One thing many people seem to overlook about the dynamism of Objective-C is that it enabled NeXT (and Apple) to provide better GUI tools. Using dynamism, they were able to make GUI building declarative in nature. Connect this to that. Call this method. All stored in a file that was (and still is) data, not code. Competitors at the time (and today) resorted to code generation which is fragile and, ironically, unsafe. Yes, you could have a more declarative file format, but implementing that in using a static language required a lot of hard-coding and switch statements. Not the elegance that many people claim to be moving towards.

I’m not saying that a language has to be purely dynamic but it shouldn’t be purely static either. It think it’s spurious not to credit a level of dynamism for the quality of apps on Apple platforms over the years, and to be pedantic, the NeXT ones as well — many of which were considered the best on any platform at the time. To deny that, I feel, shows a lack of understanding of what has made the platform great all these years.

Objective-C is a very dynamic language. Swift (for now at least) is not. There are arguments on both sides, and I find the whole thing fascinating. But what I’ve noticed is that those arguing most strenuously against dynamism (or if you prefer, in favor of Swift’s relatively strict type safety) are doing so in the name of idealism. That rigorous type safety is correct almost in a moral sense (or, if you prefer, that the sort of bugs you can write with Objective-C’s dynamic features are immoral, that a modern language should prevent you from writing them in the first place).

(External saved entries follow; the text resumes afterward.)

Calculated properties

revPBE predicts that Cu (Fm-3m) has a density of states within about 0.2 eV of the Fermi level of 0.294 states/eV per atom and a mean Fermi velocity of 11.01 10⁵ m/s. DFT (PBEsol) gives MnTi2SnO6 (R3) (+0.5% biaxial strain in the (0001) plane) (remark: doubtful: the k-points may have missed a band edge, or a crossing of bands) a mean electron mass of 2.67 electron masses. HSEsol predicts that a freestanding sheet of PbBrI has a theoretical smallest direct gap of 3.781 eV. DFT (PBEsol) gives CdMgSe2 (P3m1) a hole mass (harmonic mean over directions) of 0.344 m_e.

## W2NbSi6 (Fmmm, #69)
PET-OMAD-S (machine-learned potential) results
remark: without LO-TO splitting
highest phonon wavenumber at q = 0 (without LO–TO splitting): 397 cm-1

## CaVZnF6 (P312, #149)
DFT (PBEsol) results
remark: without LO-TO splitting
highest phonon wavenumber at q = 0 (without LO–TO splitting): 440 cm-1

## NbAu3 (P4/mmm, #123)
HISS results
remark: without LO-TO splitting
highest phonon wavenumber at q = 0 (without LO–TO splitting): 202 cm-1

## BeMg3SeTeS2 (Cm, #8), -1.6% uniaxial strain along [010]
r2SCAN meta-GGA results
remark: without LO-TO splitting
highest phonon wavenumber at q = 0 (without LO–TO splitting): 489 cm-1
r2SCAN meta-GGA gives Ga2B2N3As (R3m, rhombohedral) a computed band gap of 0.00 eV.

NaPdPtO4 (Imma); r2SCAN; effective hole mass along the crystallographic c axis 2.6 m_e; mh* along b 3.6 m_e; a-axis hole effective mass 4.3 m_e
In11Sb3O24 (P1); r2SCAN; a-axis hole effective mass 3.8 m_e; hole effective mass at 22° from the b axis 25 m_e
MoTeS (R3m); r2SCAN+rVV10; hole eff. mass (ab plane) 0.77 m_e; effective hole mass along the crystallographic c axis 1.9 m_e
GeAsP (P1); r2SCAN+rVV10; hole effective mass at 17° from the normal to the ab plane 0.17 m_e; hole effective mass along a direction 25° from [110] 1.2 m_e; hole effective mass along a direction 21° from [1−10] 3.4 m_e
CsY(SeO4)2 (P-3); r2SCAN; hole eff. mass (ab plane) 8.2 m_e; effective hole mass along the crystallographic c axis 18 m_e
barium stannate (Pnma); r2SCAN; mh* along b 2.2 m_e; effective hole mass along the crystallographic c axis 3.5 m_e; a-axis hole effective mass 24 m_e
C42H22N8O2 (C2); r2SCAN+rVV10; effective hole mass along the crystallographic c axis 31 m_e; mh* along b 40 m_e
CaCu2O3 (Pmmn); r2SCAN; a-axis hole effective mass 0.41 m_e; mh* along b 11 m_e; effective hole mass along the crystallographic c axis 24 m_e
CrTiV2O10 (P-4m2); r2SCAN+rVV10; hole eff. mass (ab plane) 2.0 m_e; effective hole mass along the crystallographic c axis 3.2 m_e
C14H13BrN2PdS (P-1); r2SCAN+rVV10; hole effective mass along a direction 12° from [1−10] 3.1 m_e; hole effective mass along a direction 4° from [11−1] 14 m_e; hole effective mass along a direction 9° from [111] 19 m_e
cesium periodate (Pnma); r2SCAN; mh* along b 5.9 m_e; effective hole mass along the crystallographic c axis 42 m_e
Rb2CrI2Cl2 (Cmce); r2SCAN+U+rVV10; mh* along b 1.2 m_e; effective hole mass along the crystallographic c axis 1.2 m_e; a-axis hole effective mass 5.8 m_e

We ran HSE06 hybrid DFT on a substitutional S atom (S_C) in cubic diamond (carbon) (+1 charge state with 1 unpaired e⁻) (remark: from a small supercell, whose images affect the defect strongly) and found that its distance from S to C (the 3 nearest C) is 1.67 Å and its distance from S to C (the 4th nearest C) is 1.79 Å.
We ran DD-r2SCAN on an O interstitial defect (O_i) in β-trisilicon tetranitride (N↑ − N↓ equivalent to 0 μB at q = 0 and 1 μB at q = -1) (remark: one charge is never the lowest (negative U)) and found that its mass-weighted displacement ΔQ between the charge states (0/-1) is 2.63 amu^½ Å and its largest displacement of an atom between the charge states (0/-1) is 0.48 Å.
We ran RPBE on H at the Σ11 STGB (boundary plane (113), tilt axis [1-10]) in fcc Al (1.08 at/nm² of solute) (remark: the same calculation in r2SCAN missed its lab check) and found that its segregation energy from its most stable site in bulk Al (negative if bound) (most stable site) is -0.17 eV.
We ran HSE06 on r2SCAN geometries on a Ga atom (bonded to 4 O; 3.48 Å from the defect) at an O vacancy holding one H (charge -1; as H on metal; the missing O was bonded to 2 In and 2 Zn; nearest metals Zn at 1.8 Å, In at 2.1 Å, Zn at 2.1 Å, In at 2.4 Å and Ga at 3.3 Å) in amorphous InGaZnO4 (cooled at 270 K/ps) (remark: such values missed their lab check; a learned potential made the glass; it may ionize in a larger cell; metals trap two of the electrons, and in HSE06 such forms are almost never as stable as charge +1; the sign means little, as η is near 1) and found that its quadrupole coupling C_Q of ⁷¹Ga is -12.2 MHz.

Simulation summary

We ran HSE06 hybrid DFT on LiCa4GaAs4 (space group P21) and found that its calculated band gap is 1.69 eV.
We ran HSE06 hybrid DFT on Be3CoS4 (space group Pmn21) and found that its calculated band gap is 3.42 eV.
When OsAs2P2 (space group P21/c) is calculated with HSE06 hybrid DFT, the calculated band gap is 0.82 eV.
We ran HSE06 hybrid DFT on LiTaW3Si8N16 (space group R3m) and found that its calculated band gap is 2.40 eV.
Q: What does r2SCAN+rVV10 give for MgMnSb$_2$S$_4$Br$_2$ (C2/m)?
A: The ⟨q$_{Bader}$⟩(Mg) is 1.71 e, the ⟨q$_{Bader}$⟩(Mn) is 1.29 e, the ⟨q$_{Bader}$⟩(Sb) is 1.31 e, the ⟨q$_{Bader}$⟩(S) is -1.00 e and the ⟨q$_{Bader}$⟩(Br) is -0.81 e.

Task: estimate the r2SCAN result for Mg$_4$Pt$_3$Ag (R$\bar{3}$m).
Answer: ⟨q$_{Bader}$⟩(Mg) 1.62 e, ⟨q$_{Bader}$⟩(Pt) -1.89 e and ⟨q$_{Bader}$⟩(Ag) -0.80 e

DFT results

- lutetium tellurate in P4_2/mnm, #136: r2SCAN with independent particles and HSE06's gap Abbe number 43.5, difference in optical absorption threshold between polarizations 0.35 eV, high-frequency dielectric constant ε_∞ in the independent-particle approximation 3.67, photovoltaic efficiency limit for an absorber thickness of 500 nm 0.0 %, optical absorption coefficient α at 589 nm 0.00 per μm
- B-Ta2O5 in C2/c: r2SCAN with independent particles and HSE06's gap Abbe number 28.3, difference in optical absorption threshold between polarizations 0.06 eV, high-frequency dielectric constant ε_∞ in the independent-particle approximation 4.75, photovoltaic efficiency limit for an absorber thickness of 500 nm 0.0 %, optical absorption coefficient α at 589 nm 0.00 per μm; vs lab value: Ta2O5 (phase not stated): electronic permittivity = 4.84 (refractive index squared)
- orthorhombic lanthanum scandate: r2SCAN with independent particles and HSE06's gap Abbe number 42.2, difference in optical absorption threshold between polarizations 0.21 eV, high-frequency dielectric constant ε_∞ in the independent-particle approximation 4.17, photovoltaic efficiency limit for an absorber thickness of 500 nm 0.0 %, optical absorption coefficient α at 589 nm 0.00 per μm
- Mg3CdSe4 in P-43m: r2SCAN+rVV10 with independent particles and HSE06's gap Abbe number 13.8
- dolomite-type B2O6SnSr: r2SCAN with independent particles and HSE06's gap Abbe number 62.0, difference in optical absorption threshold between polarizations 0.54 eV, high-frequency dielectric constant ε_∞ in the independent-particle approximation 2.89, photovoltaic efficiency limit for an absorber thickness of 500 nm 0.0 %, optical absorption coefficient α at 589 nm 0.00 per μm
- bismuth trioxide in Pccn, #56: r2SCAN with independent particles and HSE06's gap Abbe number 18.1, difference in optical absorption threshold between polarizations 0.49 eV, high-frequency dielectric constant ε_∞ in the independent-particle approximation 4.70, photovoltaic efficiency limit for an absorber thickness of 500 nm 0.7 %, optical absorption coefficient α at 589 nm 0.00 per μm
- cristobalite-type germanium oxide in P4_12_12, #92: r2SCAN with independent particles and HSE06's gap Abbe number 51.3, difference in optical absorption threshold between polarizations 0.20 eV, high-frequency dielectric constant ε_∞ in the independent-particle approximation 2.69, photovoltaic efficiency limit for an absorber thickness of 500 nm 0.0 %, optical absorption coefficient α at 589 nm 0.00 per μm; vs lab value: GeO2 (P42/mnm): electronic permittivity = 4.1 (in the basal plane)
- Mg4SeTe3 in P-4m2, #115: r2SCAN+rVV10 with independent particles and HSE06's gap Abbe number 13.4, difference in optical absorption threshold between polarizations 0.08 eV, high-frequency dielectric constant ε_∞ in the independent-particle approximation 4.99, photovoltaic efficiency limit for an absorber thickness of 500 nm 3.1 %, optical absorption coefficient α at 589 nm 0.00 per μm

formula & symmetry & case & theory & theoretical smallest direct gap [eV] & observed \\
\hline
BaAlSiH & P3m1 & under biaxial strain of +1% in the (0001) plane & HSE06@PBE & 1.477 & - \\
CdAl2Se4 & Fd-3m & - & PBEsol & 1.216 & CdAl2Se4 (I-4): band gap 2.95 eV (single crystal, 295 K, transmittance and reflectance) \\
BaPbZr$_2$O$_6$ & P4/mmm & under biaxial strain of +1% in the (001) plane & GW (G₀W₀@PBE) & 4.101 & - \\
SnGe3O8 & Immm & +0.8% uniaxial strain along [010] & HSE06@PBE & 2.953 & - \\
AlInO$_3$ & R3c & - & LDA & 2.209 & - \\
ordered Ge$_{0.25}$Si$_{0.75}$ & P$\bar{4}$m2 & under biaxial strain of +3% in the (100) plane & B3LYP & 1.765 & - \\
PbBr$_2$ & Cmce & under biaxial strain of +2% in the (001) plane & rev-vdW-DF2 & 2.451 & unstrained PbBr2 (Pnma): band gap 4.1 eV (8 K, two-photon excitation spectroscopy) \\
MgY2S4 & Fd-3m & on the lattice of MgSc2S4 & HSE06 & 2.535 & - \\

Simulation summary

* CaMg2Rh (Pnma): r2SCAN mean force-constant self-term for Ca 63 N/m, mean force-constant self-term for Mg 70 N/m, mean force-constant self-term for Rh 73 N/m
* AgZn$_{2}$AlTe$_{4}$ (silver zinc aluminum telluride) (#121): r²SCAN+rVV10 mean force-constant self-term for Ag 59 N/m, mean force-constant self-term for Zn 82 N/m, mean force-constant self-term for Al 140 N/m, mean force-constant self-term for Te 124 N/m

DFT results

With AM05, we obtain for the neutral O vacancy (site 2 of 2) in SnBaO₃ (space group P4/mmm) (referenced to the elemental phases, 30 atoms per supercell, biaxial ε∥ = -3% in (001)) a defect formation enthalpy ΔHf of 3.85 eV.
Calculations on the (11-20) surface of BiSnAg (space group R-3m) (6.7 Å thick layer) with HSE06 hybrid DFT (remark: doubtful: it includes the strain energy of another functional's geometry) yield a γ_surf of 0.45 J/m².
Calculations on a Ta-for-Re substitution in double perovskite ReCoBa₂O₆ (1-in-4 replacement) with r2SCAN meta-GGA (remark: not the ground state) yield a net μ_spin per cell of 10 μB and a maximum spin magnetic moment on a single atom of 2.596 μB.
With GGA-PBEsol, we obtain for ZnCdGe₂O₆ (space group C2/c) a formation energy of -1.58 eV per atom.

crystal & symmetry & case & functional & result & lab value \\
\hline
MnCoNi$_{2}$ & #47 & uniaxial strain ε = -3% along [001] & GGA-PBE & largest Co–ligand distance in the first coordination shell 2.504 Å; average lateral strain 0.704 % & - \\
Na2O & Pn-3m & - & DFT-LDA & cell volume per atom 19.9 Å³ per atom & Na2O (Fm-3m): volume = 14.25 Å³/atom (diffraction) \\
Hg$_{2}$SeTe & #156 & - & RPBE & cell volume per atom 35.5 Å³ per atom & - \\
SnBr4 & P21/c & at 4 GPa & HSE06@PBE & computed E$_{g}$ (direct) 3.253 eV & - \\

| formula | symmetry | system | theory | result |
|---|---|---|---|---|
| ScHfZr2 | Pnma | - | v2-sregTM | electronic density of states near the Fermi level (within about 0.4 eV) 1.011 states/eV per atom |
| Mg2NF | #141 | - | DFT (PBEsol) | ΔHf -1.88 eV atom⁻¹ |
| YAu4Zn3 (10-10) | #166 | slab thickness = 6.4 Å | N12 | calculated band gap Eg 0.00 eV |
| cadmium metastannate (100) | #62 | slab thickness = 11.2 Å | DFT (LDA) | electron affinity (EA) 5.84 eV |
First-principles data

| Compound | System | Theory | Remark | ¹⁷O quadrupolar coupling constant C_Q [MHz] | Quadrupolar asymmetry parameter η$_Q$ |
|---|---|---|---|---|---|
| amorphous InGaZnO$_4$ with a low mass density of 5.53 g cm⁻³ | O atom (bonded to 2 In and 2 Zn; 2.70 Å from the defect) at interstitial H (charge +1; as a hydroxyl; nearest metals In at 2.6 Å, In at 2.6 Å, Ga at 2.8 Å, Zn at 3.1 Å and In at 3.1 Å) | r2SCAN | such values missed their lab check; a learned potential made the glass; includes a lasting rearrangement of the glass | 2.47 | 0.79 |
Calculations on orthorhombic tridymite (SiO2) (C2221) with DFT-PBE yield a calculated E_g of 5.53 eV. Measurements on SiO2 (quartz, P3121) find a band gap of 9.0 eV (approximate).
Calculations on GeSi3 (Pmn21) with GW (G₀W₀@PBE) yield a calculated E_g of 0.99 eV.
With hybrid DFT (HSE06), we obtain for ZnPbPAs (P3m1) a calculated E_g of 0.00 eV.
Calculations on RbOH (P21/m) (+0.8% biaxial strain in the (001) plane) with DFT-PBEsol yield a calculated E_g of 2.86 eV.
Calculations on SrPbF4 (R-3m) with HSE06@PBE yield a calculated E_g of 5.96 eV.
With HSEsol, we obtain for Hf3S4Se2 (P-3m1) (+2.25% shear, axes [0001] and [1-100]) a calculated E_g of 0.71 eV.
Calculations on Ba2YTaO6 (Fm-3m) (uniaxially strained by +2% along [110]) with GW (G₀W₀@PBE) yield a calculated E_g of 4.67 eV. In the lab, unstrained Ba2YTaO6 (Fm-3m) shows a band gap of 4.6 eV (powder, diffuse reflectance).
Calculations on CO2 (P6422) with HSEsol yield a calculated E_g of 8.68 eV.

Those arguing in favor of dynamism — and keep in mind Kim’s utterly even-handed stance quoted above — are doing so from an utterly practical perspective. We have 25 years of evidence that Objective-C and the NeXTStep/Cocoa/Cocoa Touch frameworks allow for the creation of the best apps in the world — and that they allow smaller teams to accomplish more, faster. (Exhibit A: Tim Berners-Lee invented the World Wide Web singlehandedly on a NeXT system in 1991.)

I can’t prove that dynamic nature of Objective-C and the frameworks has been essential to the success of the Mac and iOS for app development. But a lot of people who’ve spent years — or decades — creating those apps sure think so. I tend to side with pragmatism over idealism.

Why Big Apps Aren’t Moving to Swift (Yet) 

Ben Sandofsky:

I strongly believe Swift is the future of iOS development. It’s only a matter of when, and the blocker is the breakneck speed it evolves. For smaller apps, Swift is good enough. For big apps, it’s at least a year away. […]

If you’re working in a smaller app, stop reading. The benefits of Swift 3.0 probably outweigh the risks. If you’re curious about the challenges of large companies, large codebases, and complex dependencies, this post should explain why big projects are holding back.

In the run-up to WWDC (and in the wake of this announcement from Chris Lattner a week ago, that certain features slated for the upcoming Swift 3.0 have been postponed) I’ve seen a slew of great pieces on Swift and dynamic programming. Sandofsky provides a good layman’s overview of why it’s not yet practical — arguments over dynamism aside — for big apps to move to Swift.